Cosmovisión
A Performance Premiere from Artist Collective Postcommodity

Part musical event and part sonic ceremony performed with an instrument of their invention, Cosmovisión, the newest project from interdisciplinary artist collective Postcommodity, will premiere at SFMOMA with the event Cosmovisión Torneo de la Bahia on March 22 and 23, 2025.
Formed in 2007, Postcommodity has become known for their collaborative works, such as the monumental land art project Repellent Fence (2015), a two-mile-long installation of giant “scare-eye” balloons that intersects the U.S./Mexico border. Collective members Cristóbal Martinez (Genizaro) and Kade L. Twist (Cherokee) foreground the element of sound in Cosmovisión, an interactive digital art project supported by a 2021 Native Arts and Cultures Foundation SHIFT Award, as well as a 2022 Hewlett 50 Arts Commission in partnership with Leonardo, the International Society for the Arts, Sciences, and Technology. Martinez says audiences should expect an immersive, even rowdy experience: “It will be entertaining, but there’s more at stake: this is about coming together as a community of diverse peoples to learn from each other and how we perceive and relate with the land beneath our feet.”

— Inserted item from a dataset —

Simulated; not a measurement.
{"material": "amorphous Ta₀.₇Si₀.₃O₁.₇₁N₀.₄₃ on 4H-SiC", "family": "amorphous insulators on GaN and silicon carbide", "design": {"channel": "4H-SiC", "host": "Ta", "guest": "Si", "share": 0.3, "nitrogen": 0.2}, "what": "one periodic stack of amorphous Ta₀.₇Si₀.₃O₁.₇₁N₀.₄₃ and 4H-SiC(0001), with two interfaces", "formula": "Ta21C120H24N15O60Si129", "method": "Quenched from the melt with the learned potential PET-MAD, and partly relaxed in r²SCAN with the channel's inner planes held. The barriers use this stack's line-up, HSE06 edges for the channel, and dielectric-dependent PBE0 edges for the vibrating glass. The channel is two mirrored halves, whose backs are capped with hydrogen and face each other across a gap.", "check_against_measurements": {"summary": "Barriers for holes were compared with 18 photoemission values from three groups, mostly of simple oxides on GaN. A change of insulator within one group's values was 0.63 eV off, against 1.03 eV for predicting no change, but among the metal oxides alone it was hardly better than predicting no change. Barriers for electrons failed the same check (1.6 eV off, no better than no change), and oxynitrides, the interface's own dipole and the other properties are unchecked.", "properties": {"barrier for holes": {"bar": "missed, with an error in a change of 0.63 eV, where 0.5 was allowed and predicting no change gives 1.03", "least_change_taken_as_resolved": "0.65 eV"}}, "failed": {"barrier for electrons": "an error in a change of 1.63 eV, against a bar of 0.50 and 1.60 for predicting no change"}}, "known_limit": "Against 12 measured cases on GaN and SiC, ten of this method's conduction edges were within about 0.8 eV, as often high as low. MgO's was about 3 eV too low, and that of an oxide of Al and Ti 1.5 eV too high. So a change in the barrier for electrons between insulators was no better than predicting none.", "caveats": ["By our own rule, a cell is partly crystallised if its cations' strongest Bragg peak is over half a perfect crystal's. Glassy ones have 0.15 to 0.4 of it, and some lie between.", "The hybrid's gaps of these glasses can miss those of real films by about 2 eV either way. Silica's is 9.9 eV against a measured 8.9 (Afanas'ev and Stesmans, 2000), and MgO's barriers on GaN are 2.3 eV for holes and 0.1 for electrons, against a measured 1.2 and 2.8 (Supardan and colleagues, 2019)."], "quench_ps": 13.8, "partly_crystallised": false, "strongest_bragg_peak_of_the_cations": 0.346, "barriers_ev": {"electrons": 0.768, "holes": 0.976}, "r2scan_gap_at_one_k_point_ev": 1.854, "largest_force_left_ev_angstrom": 0.082, "structure_from_learned_potential": {"lattice_angstrom": [[9.228, 5.328, 0.0], [-9.228, 5.328, 0.0], [0.0, 0.0, 44.847]], "sites_fractional": [["Si", 0.9998, 0.5026, 0.6123], ["Si", 0.1633, 0.8374, 0.6111], ["Si", 0.9942, 0.004, 0.6104], ["Si", 0.165, 0.3364, 0.6088], ["Si", 0.3325, 0.6745, 0.6117], ["Si", 0.3275, 0.1671, 0.6111], ["Si", 0.5003, 0.5016, 0.6118], ["Si", 0.6673, 0.838, 0.6118], ["Si", 0.4969, 0.0028, 0.6112], ["Si", 0.6614, 0.3293, 0.6129], ["Si", 0.8304, 0.669, 0.6119], ["Si", 0.8263, 0.17, 0.6112], ["C", 0.1641, 0.6696, 0.5974], ["C", 0.3305, 0.0021, 0.5969], ["C", 0.163, 0.1681, 0.5964], ["C", 0.3344, 0.5057, 0.598], ["C", 0.5003, 0.8368, 0.5976], ["C", 0.497, 0.3335, 0.5979], ["C", 0.6651, 0.6695, 0.5976], ["C", 0.8299, 0.0044, 0.597], ["C", 0.6618, 0.1681, 0.5965], ["C", 0.8304, 0.5002, 0.5988], ["C", 0.9958, 0.8357, 0.5976], ["C", 0.9967, 0.3354, 0.5973], ["Si", 0.166, 0.6672, 0.5552], ["Si", 0.3331, 0.0004, 0.5549], ["Si", 0.166, 0.1665, 0.5545], ["Si", 0.3342, 0.5016, 0.5552], ["Si", 0.5003, 0.834, 0.5552], ["Si", 0.4997, 0.3331, 0.5554], ["Si", 0.6664, 0.6672, 0.5552], ["Si", 0.8325, 0.0007, 0.5549], ["Si", 0.6656, 0.1671, 0.5549], ["Si", 0.8327, 0.4998, 0.5557], ["Si", 0.9991, 0.8334, 0.5551], ["Si", 0.9989, 0.3336, 0.555], ["C", 0.1667, 0.5, 0.541], ["C", 0.3333, 0.8333, 0.541], ["C", 0.1667, 1.0, 0.541], ["C", 0.3333, 0.3333, 0.541], ["C", 0.5, 0.6667, 0.541], ["C", 0.5, 0.1667, 0.541], ["C", 0.6667, 0.5, 0.541], ["C", 0.8333, 0.8333, 0.541], ["C", 0.6667, 1.0, 0.541], ["C", 0.8333, 0.3333, 0.541], ["C", 0.0, 0.6667, 0.541], ["C", 0.0, 0.1667, 0.541], ["Si", 0.1667, 0.5, 0.4988], ["Si", 0.3333, 0.8333, 0.4988], ["Si", 0.1667, 1.0, 0.4988], ["Si", 0.3333, 0.3333, 0.4988], ["Si", 0.5, 0.6667, 0.4988], ["Si", 0.5, 0.1667, 0.4988], ["Si", 0.6667, 0.5, 0.4988], ["Si", 0.8333, 0.8333, 0.4988], ["Si", 0.6667, 1.0, 0.4988], ["Si", 0.8333, 0.3333, 0.4988], ["Si", 0.0, 0.6667, 0.4988], ["Si", 0.0, 0.1667, 0.4988], ["C", 0.1667, 0.6667, 0.4847], ["C", 0.3333, 0.0, 0.4847], ["C", 0.1667, 0.1667, 0.4847], ["C", 0.3333, 0.5, 0.4847], ["C", 0.5, 0.8333, 0.4847], ["C", 0.5, 0.3333, 0.4847], ["C", 0.6667, 0.6667, 0.4847], ["C", 0.8333, 0.0, 0.4847], ["C", 0.6667, 0.1667, 0.4847], ["C", 0.8333, 0.5, 0.4847], ["C", 0.0, 0.8333, 0.4847], ["C", 0.0, 0.3333, 0.4847], ["Si", 0.1667, 0.6667, 0.4426], ["Si", 0.3333, 0.0, 0.4426], ["Si", 0.1667, 0.1667, 0.4426], ["Si", 0.3333, 0.5, 0.4426], ["Si", 0.5, 0.8333, 0.4426], ["Si", 0.5, 0.3333, 0.4426], ["Si", 0.6667, 0.6667, 0.4426], ["Si", 0.8333, 0.0, 0.4426], ["Si", 0.6667, 0.1667, 0.4426], ["Si", 0.8333, 0.5, 0.4426], ["Si", 0.0, 0.8333, 0.4426], ["Si", 0.0, 0.3333, 0.4426], ["C", 1.0, 0.5, 0.4287], ["C", 0.1667, 0.8333, 0.4287], ["C", 0.0, 0.0, 0.4287], ["C", 0.1667, 0.3333, 0.4287], ["C", 0.3333, 0.6667, 0.4287], ["C", 0.3333, 0.1667, 0.4287], ["C", 0.5, 0.5, 0.4287], ["C", 0.6667, 0.8333, 0.4287], ["C", 0.5, 1.0, 0.4287], ["C", 0.6667, 0.3333, 0.4287], ["C", 0.8333, 0.6667, 0.4287], ["C", 0.8333, 0.1667, 0.4287], ["Si", 1.0, 0.5, 0.3865], ["Si", 0.1667, 0.8333, 0.3865], ["Si", 0.0, 0.0, 0.3865], ["Si", 0.1667, 0.3333, 0.3865], ["Si", 0.3333, 0.6667, 0.3865], ["Si", 0.3333, 0.1667, 0.3865], ["Si", 0.5, 0.5, 0.3865], ["Si", 0.6667, 0.8333, 0.3865], ["Si", 0.5, 1.0, 0.3865], ["Si", 0.6667, 0.3333, 0.3865], ["Si", 0.8333, 0.6667, 0.3865], ["Si", 0.8333, 0.1667, 0.3865], ["C", 0.1667, 0.6667, 0.3724], ["C", 0.3333, 0.0, 0.3724], ["C", 0.1667, 0.1667, 0.3724], ["C", 0.3333, 0.5, 0.3724], ["C", 0.5, 0.8333, 0.3724], ["C", 0.5, 0.3333, 0.3724], ["C", 0.6667, 0.6667, 0.3724], ["C", 0.8333, 0.0, 0.3724], ["C", 0.6667, 0.1667, 0.3724], ["C", 0.8333,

In the performance at SFMOMA, two teams of Bay Area arts and culture workers will take turns performing with an instrument that transforms field recordings into experimental music. Line drawings representing their relationships with land function as graphic musical scores that will be projected onto the floor and the wall, dissolving or resolving depending on the ability of each team to sonically collaborate.
“Each participant will select sounds for the performance that consider their personal memories and stories in the Bay Area, and the sonic relationships they have here,” says Karen Cheung, curatorial associate of media arts, who has been working with the artists and the Public Engagement department to organize the event. Examples might include the sounds of a street corner, foghorn, MUNI bus, black-tailed deer, red-legged frog, or spotted owl.
The mood of the event is purposefully celebratory, but the work takes on weighty themes. According to Twist, “there are a lot of challenges around division that we’re trying to address. We are using land as a mediator of relationships, bringing people into communion and into a symbolic world that can temper divisive emotional responses.”